The responses are often surprising. While contributors do not agree on whether and how Einhorn can forgive, they seem to agree on the multiplicity of meanings the term forgiveness can carry.
“There are many more points of view about forgiveness than I ever imagined,” said Eric Loeb, the psychologist who helped Einhorn uncover the abuse and a contributor to the book. “Forgiveness is a side effect of healing, and is more of a gift to the forgiver than to the forgiven.”
Einhorn agrees. “You don’t think there are that many takes on forgiveness,” she said. “After reading them all, forgiveness went from being an F-word to being a reality. To me it’s not a goal, it’s a byproduct of healing and healing is an ongoing process.”
This healing experience has proved beneficial to Einhorn not only in her personal life but professionally as well. “What I teach now is very different,” she said. “I designed three courses that clearly are a result of my healing, Communication Ethics and Social Action, Compassionate Nonviolent Communication and Communication and Film.”
Her classroom and teaching style promote an open dialogue where students feel free to disagree on issues such as racism, stereotyping and censorship. “All my courses now deal with sensitive topics with students expressing their ideas and feelings openly, honestly and authentically,” she said. These courses are designed to challenge students and take them outside their comfort zones. “As a society, we’re not taught how to deal with intense pain. Part of what I teach is the need to feel.”

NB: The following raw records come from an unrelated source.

Simulation summary

Q: What does DFT (r2SCAN) give for Si: the Si(001) surface with 2 C and 1 O added, structure 62cd98?
A: The energy change from the start is -1.44 eV.

Q: What does DFT (r2SCAN) give for HfO2: monoclinic HfO2 with 2 Ta added, and 2 Hf and 1 O removed, in charge state +2, structure a852cc?
A: The energy change from the start is -0.58 eV.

{"compound": "amorphous oxide with a metal composition of In:Ga:Zn = 1:2:1", "system": "In atom (neighbours O at 2.08, 2.10, 2.15, 2.16 and 2.18 Å; nearest metal In at 3.04 Å; 2.23 Å from the defect) at an O vacancy (charge +1; the missing O was bonded to 2 In, 1 Ga and 1 Zn; nearest metals Zn at 2.1 Å, In at 2.2 Å, In at 2.3 Å, Ga at 2.5 Å and In at 3.3 Å)", "method": "HSE06 on r2SCAN geometries", "remark": "not checked against measurements; a learned potential made the glass; this method's Ga and In couplings were 30 to 70% too small in two measured radicals; the isotropic part lacks core polarization; this form is never the stable one in HSE06", "a_iso(¹¹⁵In) [MHz]": 266, "smallest-magnitude principal value of the ¹¹⁵In hyperfine tensor [MHz]": 254, "principal value of A(¹¹⁵In) with the second-largest magnitude [MHz]": 256, "principal ¹¹⁵In hyperfine coupling constant of greatest magnitude [MHz]": 289}
{"compound": "amorphous InGaZnO4 of low density (5.24 g/cm³)", "system": "In atom (neighbours O at 2.13, 2.18, 2.18, 2.23, 2.25 and 2.31 Å; nearest metal Zn at 3.17 Å; 3.55 Å from the defect) at interstitial H (charge 0; as H on metal; nearest metals Zn at 1.8 Å, In at 2.4 Å, Zn at 2.6 Å, In at 2.7 Å and Zn at 2.8 Å)", "method": "LAK on r2SCAN geometries", "remark": "a learned potential made the glass; the structure isn't a minimum in HSE06; the isotropic part lacks core polarization; this form is never the stable one in HSE06", "a_iso(¹¹⁵In) [MHz]": -42.1, "smallest-magnitude principal value of the ¹¹⁵In hyperfine tensor [MHz]": -41.0, "principal value of A(¹¹⁵In) with the second-largest magnitude [MHz]": -41.7, "principal ¹¹⁵In hyperfine coupling constant of greatest magnitude [MHz]": -43.4}
{"compound": "amorphous indium gallium oxide with an atomic In:Ga ratio of 2:1", "system": "In atom (neighbours O at 2.15, 2.17, 2.21, 2.30, 2.42, 2.46 and 2.58 Å; nearest metal In at 3.08 Å; 4.04 Å from the defect) at an O vacancy (charge +1; the missing O was bonded to 4 In; nearest metals In at 1.9 Å, In at 2.1 Å, In at 2.3 Å, In at 2.5 Å and Ga at 3.4 Å)", "method": "LAK on r2SCAN geometries", "remark": "not checked against measurements; a learned potential made the glass; it may ionize in a larger cell; the isotropic part lacks core polarization; this form is never the stable one in HSE06", "a_iso(¹¹⁵In) [MHz]": 142, "smallest-magnitude principal value of the ¹¹⁵In hyperfine tensor [MHz]": 141, "principal value of A(¹¹⁵In) with the second-largest magnitude [MHz]": 142, "principal ¹¹⁵In hyperfine coupling constant of greatest magnitude [MHz]": 142}
{"compound": "amorphous In-Zn oxide (In:Zn = 1:3)", "system": "In atom (neighbours O at 2.10, 2.15, 2.15, 2.16 and 2.22 Å; nearest metal Zn at 2.99 Å; 4.89 Å from the defect) at an O vacancy (charge +1; the missing O was bonded to 1 In and 3 Zn; nearest metals Zn at 2.0 Å, Zn at 2.2 Å, In at 2.4 Å, Zn at 2.8 Å and Zn at 3.4 Å)", "method": "DFT (r2SCAN)", "remark": "not checked against measurements; a learned potential made the glass; it may ionize in a larger cell; this method's Ga and In couplings were 30 to 70% too small in two measured radicals; the isotropic part lacks core polarization; this form is never the stable one in HSE06", "a_iso(¹¹⁵In) [MHz]": 74.5, "smallest-magnitude principal value of the ¹¹⁵In hyperfine tensor [MHz]": 74.2, "principal value of A(¹¹⁵In) with the second-largest magnitude [MHz]": 74.5, "principal ¹¹⁵In hyperfine coupling constant of greatest magnitude [MHz]": 74.8}
{"compound": "amorphous oxide with a metal composition of In:Ga:Zn = 1:1:2", "system": "In atom (neighbours O at 2.06, 2.22, 2.26, 2.33, 2.52 and 2.55 Å; nearest metal Zn at 2.77 Å; 2.78 Å from the defect) with the most spin in its sphere at an O vacancy (charge +1; the missing O was bonded to 2 In and 2 Zn; nearest metals Zn at 1.7 Å, In at 2.3 Å, In at 2.8 Å, Zn at 3.1 Å and Ga at 3.1 Å)", "method": "DFT (r2SCAN)", "remark": "not checked against measurements; a learned potential made the glass; it may ionize in a larger cell; this method's Ga and In couplings were 30 to 70% too small in two measured radicals; the isotropic part lacks core polarization; this form is never the stable one in HSE06", "a_iso(¹¹⁵In) [MHz]": 2473, "smallest-magnitude principal value of the ¹¹⁵In hyperfine tensor [MHz]": 2427, "principal value of A(¹¹⁵In) with the second-largest magnitude [MHz]": 2431, "principal ¹¹⁵In hyperfine coupling constant of greatest magnitude [MHz]": 2559}
{"compound": "amorphous oxide with a metal composition of In:Ga:Zn = 4:2:3", "system": "In atom (neighbours O at 2.14, 2.16, 2.17, 2.21, 2.24 and 2.33 Å; nearest metal Zn at 3.15 Å; 2.84 Å from the defect) at interstitial H (charge 0; as H on metal; nearest metals Zn at 1.8 Å, Ga at 2.6 Å, Zn at 2.8 Å, In at 2.8 Å and In at 3.1 Å)", "method": "HSE06 on r2SCAN geometries", "remark": "a learned potential made the glass; the structure isn't a minimum in HSE06; this method's Ga and In couplings were 30 to 70% too small in two measured radicals; the isotropic part lacks core polarization; this form is never the stable one in HSE06", "a_iso(¹¹⁵In) [MHz]": -42.0, "smallest-magnitude principal value of the ¹¹⁵In hyperfine tensor [MHz]": -41.1, "principal value of A(¹¹⁵In) with the second-largest magnitude [MHz]": -42.0, "principal ¹¹⁵In hyperfine coupling constant of greatest magnitude [MHz]": -42.9}
{"compound": "amorphous In-Ga-Zn oxide (In:Ga:Zn = 2:1:2)", "system": "In atom (neighbours O at 2.08, 2.09, 2.12, 2.24 and 2.29 Å; nearest metal Zn at 3.15 Å; 4.44 Å from the defect) at an O vacancy (charge +1; the missing O was bonded to 3 In and 1 Ga; nearest metals Ga at 1.8 Å, In at 2.4 Å, In at 2.4 Å, In at 2.5 Å and Ga at 3.6 Å)", "method": "LAK on r2SCAN geometries", "remark": "not checked against measurements; a learned potential made the glass; the isotropic part lacks core polarization; this form is never the stable one in HSE06", "a_iso(¹¹⁵In) [MHz]": 61.0, "smallest-magnitude principal value of the ¹¹⁵In hyperfine tensor [MHz]": 60.0, "principal value of A(¹¹⁵In) with the second-largest magnitude [MHz]": 60.7, "principal ¹¹⁵In hyperfine coupling constant of greatest magnitude [MHz]": 62.3}
{"compound": "amorphous In-Ga-Zn oxide (In:Ga:Zn = 5:1:6)", "system": "In atom (neighbours O at 2.13, 2.14, 2.23, 2.23, 2.25 and 2.43 Å; nearest metal Zn at 3.29 Å; 3.11 Å from the defect) at interstitial H (charge 0; as H on metal; nearest metals Ga at 1.8 Å, Zn at 2.6 Å, Zn at 2.7 Å, Ga at 2.7 Å and In at 3.1 Å)", "method": "DFT (r2SCAN)", "remark": "a learned potential made the glass; this method's Ga and In couplings were 30 to 70% too small in two measured radicals; the isotropic part lacks core polarization; this form is never the stable one in HSE06", "a_iso(¹¹⁵In) [MHz]": -47.4, "smallest-magnitude principal value of the ¹¹⁵In hyperfine tensor [MHz]": -46.0, "principal value of A(¹¹⁵In) with the second-largest magnitude [MHz]": -46.3, "principal ¹¹⁵In hyperfine coupling constant of greatest magnitude [MHz]": -49.9}
{"compound": "amorphous indium gallium oxide with an atomic In:Ga ratio of 1:5", "system": "In atom (neighbours O at 2.08, 2.11, 2.18, 2.18 and 2.35 Å; H at 2.00 Å; nearest metal Ga at 3.08 Å; 2.0 Å from the defect) at an O vacancy holding two H (charge +1; as two H on metals; the missing O was bonded to 1 In and 3 Ga; nearest metals Ga at 2.1 Å, Ga at 2.3 Å, In at 2.3 Å, Ga at 2.9 Å and In at 3.6 Å)", "method": "HSE06 on r2SCAN geometries", "remark": "a learned potential made the glass; the structure isn't a minimum in HSE06; this method's Ga and In couplings were 30 to 70% too small in two measured radicals; the isotropic part lacks core polarization; this form is never the stable one in HSE06", "a_iso(¹¹⁵In) [MHz]": 18.2, "smallest-magnitude principal value of the ¹¹⁵In hyperfine tensor [MHz]": 16.2, "principal value of A(¹¹⁵In) with the second-largest magnitude [MHz]": 16.8, "principal ¹¹⁵In hyperfine coupling constant of greatest magnitude [MHz]": 21.7}
{"compound": "amorphous oxide with a metal composition of In:Ga:Zn = 4:1:1", "system": "In atom (neighbours O at 2.03, 2.07, 2.11 and 2.13 Å; nearest metal Ga at 3.25 Å; 2.49 Å from the defect) at an O vacancy (charge +1; the missing O was bonded to 4 In; nearest metals In at 2.2 Å, In at 2.3 Å, In at 2.5 Å, In at 2.7 Å and Ga at 3.3 Å)", "method": "HSE06 on r2SCAN geometries", "remark": "not checked against measurements; a learned potential made the glass; it may ionize in a larger cell; this method's Ga and In couplings were 30 to 70% too small in two measured radicals; the isotropic part lacks core polarization; this form is never the stable one in HSE06", "a_iso(¹¹⁵In) [MHz]": 175, "smallest-magnitude principal value of the ¹¹⁵In hyperfine tensor [MHz]": 172, "principal value of A(¹¹⁵In) with the second-largest magnitude [MHz]": 173, "principal ¹¹⁵In hyperfine coupling constant of greatest magnitude [MHz]": 180}
{"compound": "amorphous In-Zn oxide (In:Zn = 5:1)", "system": "In atom (neighbours O at 2.10, 2.12, 2.15, 2.18 and 2.22 Å; nearest metal In at 3.20 Å; 3.93 Å from the defect) at an O vacancy (charge +1; the missing O was bonded to 3 In; nearest metals In at 2.1 Å, In at 2.5 Å, In at 2.6 Å, In at 3.1 Å and In at 3.3 Å)", "method": "HSE06 on r2SCAN geometries", "remark": "not checked against measurements; a learned potential made the glass; it may ionize in a larger cell; this method's Ga and In couplings were 30 to 70% too small in two measured radicals; the isotropic part lacks core polarization; this form is never the stable one in HSE06", "a_iso(¹¹⁵In) [MHz]": 136, "smallest-magnitude principal value of the ¹¹⁵In hyperfine tensor [MHz]": 135, "principal value of A(¹¹⁵In) with the second-largest magnitude [MHz]": 135, "principal ¹¹⁵In hyperfine coupling constant of greatest magnitude [MHz]": 138}
{"compound": "amorphous oxide with a metal composition of In:Ga:Zn = 3:2:1", "system": "In atom (neighbours O at 2.02, 2.06, 2.15 and 2.17 Å; H at 2.40 Å; nearest metal In at 3.20 Å; 2.4 Å from the defect) at an O vacancy holding one H (charge 0; as H on metal; the missing O was bonded to 2 In, 1 Ga and 1 Zn; nearest metals Ga at 1.9 Å, In at 2.4 Å, Zn at 2.5 Å, In at 2.6 Å and In at 3.6 Å)", "method": "DFT (r2SCAN)", "remark": "not checked against measurements; a learned potential made the glass; it may ionize in a larger cell; this method's Ga and In couplings were 30 to 70% too small in two measured radicals; the isotropic part lacks core polarization; this form is never the stable one in HSE06", "a_iso(¹¹⁵In) [MHz]": 61.6, "smallest-magnitude principal value of the ¹¹⁵In hyperfine tensor [MHz]": 54.4, "principal value of A(¹¹⁵In) with the second-largest magnitude [MHz]": 55.7, "principal ¹¹⁵In hyperfine coupling constant of greatest magnitude [MHz]": 74.7}
{"compound": "amorphous In-Ga-Zn oxide (In:Ga:Zn = 3:1:2)", "system": "In atom (neighbours O at 2.08, 2.10, 2.17, 2.17 and 2.25 Å; nearest metal In at 2.98 Å; 2.09 Å from the defect) at an O vacancy (charge +1; the missing O was bonded to 2 In and 1 Ga; nearest metals In at 1.9 Å, In at 2.1 Å, Ga at 2.3 Å, In at 3.3 Å and In at 3.7 Å)", "method": "HSE06 on r2SCAN geometries", "remark": "not checked against measurements; a learned potential made the glass; it may ionize in a larger cell; this method's Ga and In couplings were 30 to 70% too small in two measured radicals; the isotropic part lacks core polarization; this form is never the stable one in HSE06", "a_iso(¹¹⁵In) [MHz]": 1043, "smallest-magnitude principal value of the ¹¹⁵In hyperfine tensor [MHz]": 991, "principal value of A(¹¹⁵In) with the second-largest magnitude [MHz]": 994, "principal ¹¹⁵In hyperfine coupling constant of greatest magnitude [MHz]": 1144}
{"compound": "amorphous In-Ga-Zn oxide (In:Ga:Zn = 3:1:1)", "system": "In atom (neighbours O at 2.03, 2.03, 2.07 and 2.29 Å; nearest metal Ga at 3.23 Å; 2.6 Å from the defect) at an O vacancy (charge +1; the missing O was bonded to 2 In and 1 Ga; nearest metals Ga at 1.9 Å, In at 2.2 Å, In at 2.6 Å, In at 3.5 Å and In at 3.7 Å)", "method": "LAK on r2SCAN geometries", "remark": "not checked against measurements; a learned potential made the glass; it may ionize in a larger cell; the isotropic part lacks core polarization; this form is never the stable one in HSE06", "a_iso(¹¹⁵In) [MHz]": 183, "smallest-magnitude principal value of the ¹¹⁵In hyperfine tensor [MHz]": 182, "principal value of A(¹¹⁵In) with the second-largest magnitude [MHz]": 182, "principal ¹¹⁵In hyperfine coupling constant of greatest magnitude [MHz]": 185}
{"compound": "amorphous In-Ga-Zn oxide (In:Ga:Zn = 2:1:1)", "system": "In atom (neighbours O at 2.11, 2.12, 2.17, 2.20 and 2.21 Å; nearest metal Ga at 3.10 Å; 4.76 Å from the defect) at an O vacancy holding one H (charge 0; as H on metal; the missing O was bonded to 1 In, 1 Ga and 1 Zn; nearest metals Zn at 2.0 Å, Ga at 2.2 Å, In at 2.2 Å, Ga at 3.0 Å and Zn at 3.5 Å)", "method": "HSE06 on r2SCAN geometries", "remark": "not checked against measurements; a learned potential made the glass; the structure isn't a minimum in HSE06; it may ionize in a larger cell; this method's Ga and In couplings were 30 to 70% too small in two measured radicals; the isotropic part lacks core polarization; this form is never the stable one in HSE06", "a_iso(¹¹⁵In) [MHz]": 148, "smallest-magnitude principal value of the ¹¹⁵In hyperfine tensor [MHz]": 135, "principal value of A(¹¹⁵In) with the second-largest magnitude [MHz]": 135, "principal ¹¹⁵In hyperfine coupling constant of greatest magnitude [MHz]": 172}
{"compound": "amorphous oxide with a metal composition of In:Ga:Zn = 1:3:2", "system": "In atom (neighbours O at 2.00, 2.13, 2.17, 2.19 and 2.21 Å; nearest metal Ga at 3.05 Å; 5.24 Å from the defect) at an O vacancy holding one H (charge 0; as H on metal; the missing O was bonded to 1 In and 2 Ga; nearest metals Ga at 1.6 Å, Ga at 1.9 Å, In at 2.5 Å, Zn at 3.3 Å and In at 3.5 Å)", "method": "HSE06 on r2SCAN geometries", "remark": "not checked against measurements; a learned potential made the glass; it may ionize in a larger cell; this method's Ga and In couplings were 30 to 70% too small in two measured radicals; the isotropic part lacks core polarization; this form is never the stable one in HSE06", "a_iso(¹¹⁵In) [MHz]": 61.6, "smallest-magnitude principal value of the ¹¹⁵In hyperfine tensor [MHz]": 60.2, "principal value of A(¹¹⁵In) with the second-largest magnitude [MHz]": 60.4, "principal ¹¹⁵In hyperfine coupling constant of greatest magnitude [MHz]": 64.3}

This English professor’s graphic, unflinching account has generated correspondences from fellow abuse victims worldwide. Readers from as far away as Australia, the Netherlands and Norway have reached out to Einhorn to share their own stories of abuse, to thank her for helping them to reach forgiveness and to look at forgiveness in a different light.
In response to the book, Einhorn was honored as the 2004 Heroine of Forgiveness, Reconciliation and Peace by the World Forgiveness Alliance. Past recipients include Mahatma Gandhi, Martin Luther King Jr. and Nelson Mandela.
In the afterword to Forgiveness Einhorn writes: “I don’t know if we can create a better world using only compassionate, nonviolent communication, but I do know we can create a better world if we become more compassionate and less violent in our communication with others and ourselves.”